Honestly I am not really interested in your personal assertions or what you think about my arguments. And BTW since you seem so keen on emphasizing the supposed "nationalist" tone, you should know that I am partially Italian...more specifically from Padova (ex-Venetian Republic)....not that it should be of any importance to you anyway... Shokatz (talk) 16:10, 17 February 2014 (UTC)
Well good for you. At any case the name House of Gundulić is still a Croatian-centric POV. --Ivan Štambuk (talk) 16:13, 17 February 2014 (UTC)
Not according to it's use in English language sources it isn't. Shokatz (talk) 16:31, 17 February 2014 (UTC)
There is total 10 English language attestations of both, which is statistically insignificant. --Ivan Štambuk (talk) 17:16, 17 February 2014 (UTC)
Ok here you go: 14,000 for gundulic ragusa OR dubrovnik -Wikipedia, and 10,700 for Gondola ragusa OR dubrovnik (with the latter also including some hits for actual gondolas). That's why we have "or Gondola" in the first sentence of the lead. Time and again Ivan Gundulic basically swings the balance in favor of 'Gundulic'. Now can you people give it a rest? Lets not open this old can of killer wasps again over some likely-sock account deliberately stirring-up trouble? Surely you're all not that bored? -- Director (talk) 17:28, 17 February 2014 (UTC)

@ DIREKTOR, the boring thing is that you insist in supporting your choice for Gundulic on the basis of a undetailed / wholesale Google research rather than on analysis of secondary source. Is this a valid method? When it comes to secondary sources referring to the House itself I do not see the difference in quantity. About quality we need an expert in Heraldry. 77.37.131.77 (talk) 22:27, 17 February 2014 (UTC)

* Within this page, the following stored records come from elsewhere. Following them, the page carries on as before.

Simulation summary

Cs2NaAlF6 (space group Fm-3m), temperature: 300 by self-consistent phonons (a learned potential corrected by PBEsol, on DFT's structure as the potential relaxed it when warm) => lowest static frequency in the superlattice at 300 K by SCPH in a potential corrected to PBEsol 37 cm⁻¹, static frequency of the softest mode that doubles the cell at 300 K by SCPH in a potential corrected to PBEsol 48 cm⁻¹, static frequency of the lowest optical mode at Γ at 300 K by SCPH in a potential corrected to PBEsol 79 cm⁻¹, anharmonicity σ at 300 K by SCPH in a potential corrected to PBEsol 0.28, volume at 300 K by SCPH in a potential corrected to PBEsol 16.26 Å³ per atom, vibrational free energy at 300 K by SCPH in a potential corrected to PBEsol -2.5 meV per atom [experimental value: Cs2NaAlF6 (R-3m): volume 16.42 Å³/atom (diffraction)]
Simulation summary

LaBi3Al4O12 in Im-3m | TPSS (remark: doubtful: it includes the strain energy of another functional's geometry) | ΔH_mix relative to LaAlO3 (Pm-3m) and BiAlO3 (Pm-3m): -2.202 meV per atom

Calculated properties

Compound	Functional	Remark	Substitution energy (Pt taken from solid Pt, Si returned to solid Si) [eV]	Segregation energy (from the like site 4.1 Å deep, negative if this site is favored) [eV]
one Pt-for-Si substitution 1.9 Å deep in NbSi2(10-12) with Si termination	rev-vdW-DF2	this method missed its lab check on pure metals	0.68	-0.42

Ca2PdCuP2 in P-6m2
functional: OFR2
remark: doubtful
DOS near E$_F$ (about ±0.4 eV): 0.264 states/eV per atom

LaCu$_6$Si$_2$ in P4/mmm, No. 123
functional: PET-OMAD-S (machine-learned potential)
B$_0$: 120 GPa

Ag$_7$Cu in Cmmm, No. 65
functional: HSE
remark: doubtful: it includes the strain energy of another functional's geometry
formation energy from the elements: 0.03 eV/atom

SrIn$_6$Ga$_2$ in P4/mmm, No. 123, Ge-for-Ga substitution (GeGa), 1 out of 8
functional: GGA-PBEsol
substitution energy: 0.08 eV

C14 Be2W in P63/mmc, neutral H interstitial, 36-atom cell
functional: SOGGA
DOS near E$_F$ (about ±0.4 eV): 0.216 states/eV per atom

MgZn3Se2Te2 in P3m1
functional: r2SCAN+rVV10
theoretical max. energy gap near E$_F$: 1.270 eV
theoretical energy gap between occupied and unoccupied states: 1.270 eV

SrOsO$_3$ in C2/m, No. 12
functional: DFT-LDA
DOS near E$_F$ (about ±0.2 eV): 0.306 states/eV per atom

Ir$_4$Sb$_3$AsS$_4$ in R3, No. 146
functional: DFT-LDA
remark: doubtful: it includes the strain energy of another functional's geometry
formation energy from the elements: -0.62 eV/atom

β-ZnMoO$_4$
functional: HSE
theoretical band gap: 3.74 eV
measured: band gap = 3.17 eV (powder, diffuse reflectance)

Ta3NbV2C6 in P3m1
functional: r²SCAN
lattice constant a: 3.102 Å
cell parameter along the c axis: 15.04 Å

MgVGe in P4/nmm, neutral Ge interstitial, 24-atom cell
functional: GGA-PBEsol
DOS near E$_F$ (about ±0.4 eV): 0.390 states/eV per atom

CaSc$_4$Ga$_5$ in P4/mmm, No. 123
functional: HSE03
DOS near E$_F$ (about ±0.2 eV): 0.407 states/eV per atom

BaCaCdAsBi in Cmc21, (100) surface, 4.6 Å film
functional: r²SCAN
mean nearest-neighbour (NN) spacing: 2.807 Å
film thickness (nucleus to nucleus): 6.570 Å
shortest interatomic distance d$_{min}$: 2.597 Å

Ba$_3$YHf$_2$O$_9$ in P$\bar{3}$m1, No. 164, neutral Hf-site vacancy (VHf), periodic cell with 30 atoms
functional: DFT-LDA
DOS near E$_F$ (about ±0.4 eV): 0.985 states/eV per atom

Cd$_6$Se$_4$TeS in C222, No. 21
functional: HSE
remark: doubtful: it includes the strain energy of another functional's geometry
mixing enthalpy with respect to I$\bar{4}$m2 Cd$_3$Se$_2$Te and I$\bar{4}$m2 Cd$_3$Se$_2$S: 2.058 meV/atom

Ru$_2$RhAl$_3$ in P4/mmm, No. 123, neutral Al-site vacancy (VAl) (next to 8 Ru), periodic cell with 24 atoms
functional: GGA-PBEsol
DOS near E$_F$ (about ±0.4 eV): 0.758 states/eV per atom

LaPtAuGa$_2$ in P4/nmm, No. 129, (110) surface plane, 4.4 Å slab
functional: WC
remark: doubtful: it includes the strain energy of another functional's geometry
surface energy γ: 1.31 J/m2

Cd$_4$ZnSeTe$_4$ in I$\bar{4}$m2, No. 119, (100) surface plane, 6.7 Å slab
functional: r²SCAN
surface energy γ: 0.31 J/m2

pinchite (Hg$_5$O$_4$Cl$_2$), S-for-O substitution (SO), 1 out of 16
functional: SevenNet-l3i5 (machine-learned potential)
substitution energy: 0.44 eV

Ag$_3$BrI$_2$ in Imm2, No. 44, (010) surface plane, 20.2 Å slab
functional: MVS
theoretical E$_g$^dir: 2.483 eV

In$_4$Ga$_4$As$_7$Sb in Pm, No. 6, neutral Ga-site vacancy (VGa) (site 1 of 4), pure-element reservoirs, 32-atom supercell
functional: HSE
remark: doubtful: it includes the strain energy of another functional's geometry
energy of formation: 3.15 eV

Zr$_2$Ga in P6$_3$/mmc, No. 194, (11$\bar{2}$0) surface plane, 9.6 Å slab
functional: GGA-PBEsol
DOS near E$_F$ (about ±0.2 eV): 1.117 states/eV per atom

SnZnSeTe in P63mc, sheet, 1 layer
functional: r²SCAN
remark: doubtful
ionization energy: 6.30 eV

CaAg$_5$ in F$\bar{4}$3m, No. 216, neutral Ag-site vacancy (VAg) (16-fold site), periodic cell with 24 atoms
functional: HSE
remark: doubtful: a label or description may not fit the structure that was computed
DOS near E$_F$ (about ±0.4 eV): 0.286 states/eV per atom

What else kind of search would you suggest to cover 30,000+ sources, Mr. Suspicious Italian IP Probably Belonging to the Probable Sock Up There? And no, we do not need an "expert in heraldry": we need to find the most common name in English sources. Period. Especially because "heraldry" has absolutely nothing to do with the issue at hand. -- Director (talk) 01:08, 18 February 2014 (UTC)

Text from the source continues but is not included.